The political exercise generally is to find revenue raisers that impact much fewer people than the number of people who would benefit from the provisions the revenue raisers would “pay for.”
That is certainly the case with the SECURE Act. The provisions to promote retirement savings are estimated to benefit tens of millions of working Americans. One of the main revenue raisers to pay for these provisions promoting retirement savings for working Americans is a provision to curtail something called the “Stretch IRA.” This provision is expected to impact a number of people that can be measured in tens of thousands (not tens of millions).
The Stretch IRA is an estate planning technique used to effectively spread the taxation of an inherited IRA by choosing a grandchild as a designated beneficiary. Under current rules, when an IRA account holder dies, the inherited IRA is generally required to be distributed over the life expectancy of the beneficiary. That would obviously be a long time – or “stretched” – in the case of a grandchild beneficiary.
The SECURE Act would change the rules so that it generally would require inherited IRAs to be distributed – and taxed – within 10 years. However, in the case of beneficiaries who are children, the 10-year period would not run until the child turns 18. So theoretically you could still “stretch” the distribution for 28 years if the grandchild is a newborn, which admittedly is much less than the child’s life expectancy. It is important to note there are broad exceptions to this rule for IRA beneficiaries who are disabled and for surviving spouses.
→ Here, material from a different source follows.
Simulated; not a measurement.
{"formula": "Ge(SO4)2", "space_group": "R3", "property": "dielectric response", "method": {"name": "r²SCAN perturbation theory, at 0 K", "program": "dft", "known_error": "In our tests against measurements, in r²SCAN, electronic permittivities of main-group and closed-shell compounds were typically 4% too high (65 crystals), and static ones under 20 were 4% off (85, mostly measured at room temperature)."}, "notes": ["The indices and the reflectance, at normal incidence, hold well below the gap and above the vibrations, and the polarisability is by Clausius and Mossotti's relation. A single permittivity is a mean over directions, and the single index and the reflectance follow from the mean electronic permittivity. The principal indices are listed lowest first, and the birefringence is their spread.", "Tensors have x along a and y in the plane of a and b, and a Born tensor is that of the atom at its site's listed position, with a row for each direction of the field. An element's sites are numbered in the structure's order.", "The listed frequencies are harmonic, at Γ and transverse, with each degenerate set given once. Stability away from Γ wasn't calculated.", "The static permittivity is for a cell that keeps its shape, so it leaves out any part from a piezoelectric strain.", "The remaining notes are on the crystal's structure and ground state.", "The gap in r²SCAN is typically 20 to 30% too narrow, by our tests."], "values": {"static_permittivity": 6.88, "electronic_permittivity": 2.74, "ionic_permittivity": 4.14, "refractive_index": 1.66, "principal_refractive_indices": [1.644, 1.661, 1.661], "birefringence": 0.016, "reflectance_below_the_gap": 0.061, "electronic_polarisability_Å3_per_formula_unit": 11.7, "static_permittivity_tensor": [[6.95, 0, 0], [0, 6.95, 0], [0, 0, 6.75]], "electronic_permittivity_tensor": [[2.76, 0, 0], [0, 2.76, 0], [0, 0, 2.7]], "born_charges_e": [{"site": "Ge1", "mean": 4.71, "tensor": [[4.51, -0.57, 0], [0.57, 4.51, 0], [0, 0, 5.12]]}, {"site": "Ge2", "mean": 4.34, "tensor": [[4.39, -0.58, 0], [0.58, 4.39, 0], [0, 0, 4.24]]}, {"site": "Ge3", "mean": 4.58, "tensor": [[4.67, -0.25, 0], [0.25, 4.67, 0], [0, 0, 4.39]]}, {"site": "S1", "mean": 3.72, "tensor": [[2.97, 0.27, 0.09], [-0.82, 4.23, 0.1], [0.04, 0.79, 3.95]]}, {"site": "S2", "mean": 3.89, "tensor": [[4.1, 0.16, -0.84], [-0.6, 3.98, -0.43], [-0.01, -0.87, 3.58]]}, {"site": "O1", "mean": -1.68, "tensor": [[-2.12, 1.16, -0.45], [0.97, -1.75, 0.45], [-0.56, 0.62, -1.16]]}, {"site": "O2", "mean": -1.7, "tensor": [[-1.05, 0.4, -0.59], [0.35, -1.93, 1.31], [-0.32, 0.88, -2.13]]}, {"site": "O3", "mean": -1.62, "tensor": [[-1.16, 0.24, -0.51], [0.52, -1.61, 0.86], [-0.69, 0.52, -2.1]]}, {"site": "O4", "mean": -0.97, "tensor": [[-0.87, -0.12, -0.02], [0.05, -1.24, 0.02], [-0.06, 0.1, -0.8]]}, {"site": "O5", "mean": -1.66, "tensor": [[-1.25, 0.29, 0.5], [0.54, -1.48, -0.83], [0.79, -0.75, -2.26]]}, {"site": "O6", "mean": -1.68, "tensor": [[-2.73, -0.65, 0.71], [-0.42, -1.1, 0.06], [0.9, 0.18, -1.2]]}, {"site": "O7", "mean": -1.04, "tensor": [[-1.04, -0.22, -0.11], [-0.13, -1.0, -0.15], [-0.2, -0.17, -1.07]]}, {"site": "O8", "mean": -1.79, "tensor": [[-3.0, -0.12, -0.88], [0.01, -0.99, 0.04], [-1.33, -0.07, -1.39]]}], "infrared_active_frequencies_cm-1": [60, 97, 115, 119, 141, 143, 150, 154, 157, 176, 192, 199, 201, 216, 216, 240, 245, 258, 265, 281, 302, 307, 319, 334, 351, 367, 379, 383, 417, 433, 444, 448, 473, 480, 499, 500, 561, 574, 589, 599, 615, 617, 625, 626, 651, 654, 678, 683, 908, 930, 966, 968, 996, 1002, 1026, 1028, 1042, 1071, 1166, 1173, 1367, 1383, 1392, 1408], "permittivity_that_each_adds": [0.17, 0.1, 0.0, 0.1, 0.0, 0.02, 0.12, 0.0, 0.08, 0.12, 0.11, 0.14, 0.03, 0.06, 0.23, 0.24, 0.15, 0.2, 0.51, 0.01, 0.03, 0.03, 0.03, 0.02, 0.09, 0.32, 0.13, 0.1, 0.03, 0.01, 0.0, 0.03, 0.02, 0.01, 0.0, 0.0, 0.02, 0.01, 0.02, 0.0, 0.06, 0.0, 0.02, 0.0, 0.02, 0.01, 0.01, 0.01, 0.04, 0.11, 0.2, 0.03, 0.0, 0.25, 0.01, 0.03, 0.01, 0.02, 0.01, 0.0, 0.01, 0.01, 0.03, 0.0], "other_optical_frequencies_cm-1": [], "highest_polar_longitudinal_frequency_cm-1": 1410}, "structure": {"cell": {"a": 7.937, "c": 21.949}, "sites": [["Ge", "3a", 0, 0, 0], ["Ge", "3a", 0, 0, 0.2032], ["Ge", "3a", 0, 0, 0.4934], ["S", "9b", 0.0089, 0.2853, 0.1001], ["S", "9b", 0.0434, 0.6689, 0.2652], ["O", "9b", 0.03, 0.1953, 0.4372], ["O", "9b", 0.0438, 0.8257, 0.5406], ["O", "9b", 0.0696, 0.2168, 0.1552], ["O", "9b", 0.0796, 0.5247, 0.4298], ["O", "9b", 0.0885, 0.2293, 0.0456], ["O", "9b", 0.1736, 0.7309, 0.9149], ["O", "9b", 0.1884, 0.7701, 0.3095], ["O", "9b", 0.197, 0.7471, 0.6156]], "relaxed_in": "r²SCAN", "starting_structure": "a guess, made by putting other elements into another crystal's structure, and relaxing or resizing it with learned potentials"}, "ground_state": {"method": "r²SCAN", "program": "dft", "energy_above_hull_meV_per_atom": 24, "magnetic_order": "none"}, "notes_on_the_results": {"notes": ["Of the 4.14 that the ions add to the mean permittivity, 0.51 comes from the vibration at 265 cm⁻¹ (kinetic energy 46% O and 44% Ge). The lowest vibration that adds 0.1 or more is at 60 cm⁻¹ (88% O), and adds 0.17. The polar vibrations' mean frequency, weighted by what each adds and taken over inverse squares, is 190 cm⁻¹.", "The lowest optical vibration's kinetic energy is 88% O, and the highest one's 58% O and 42% S.", "The remaining notes are on the crystal's structure and ground state.", "The crystal lies 24 meV per atom above another structure of this formula, one from our own calculations in space group P-3, whose strongest bonds, judged by their lengths, form layers."]}, "run_times": {"this_property": ["r²SCAN DFPT Γ-point phonons, permittivity and Born charges with their ground state (33 atoms, 3×3×3 k-mesh, further k-points of its own for the field's response): 2.0 min on 16 vCPUs (Intel Xeon)."]}}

At the American Retirement Association, we have nothing against estate planning and we certainly don’t have anything against anyone trying to reduce their taxes. However, to get the provisions in the SECURE Act, which we believe will help improve the retirement security of millions of Americans, Congress decided it was necessary for the legislation to be revenue-neutral. There are provisions in the bill that we don’t like – for example, there are substantial increases in the penalties for failing to file, or late filing of, certain retirement plan information returns). But ultimately, we have concluded that the enormous potential benefits of the legislation for retirement savings outweigh the “pain.” Nor are we alone in this determination – the SECURE Act is supported by just about every financial services organization in Washington.
Getting things done in Washington, especially these days, is never easy. And when it comes to getting things done that cost money, it’s that much harder. When things have to be paid for, tough choices have to be made – because, as they say, revenue raisers don’t just grow on trees.
Brian H. Graff is the CEO of the American Retirement Association.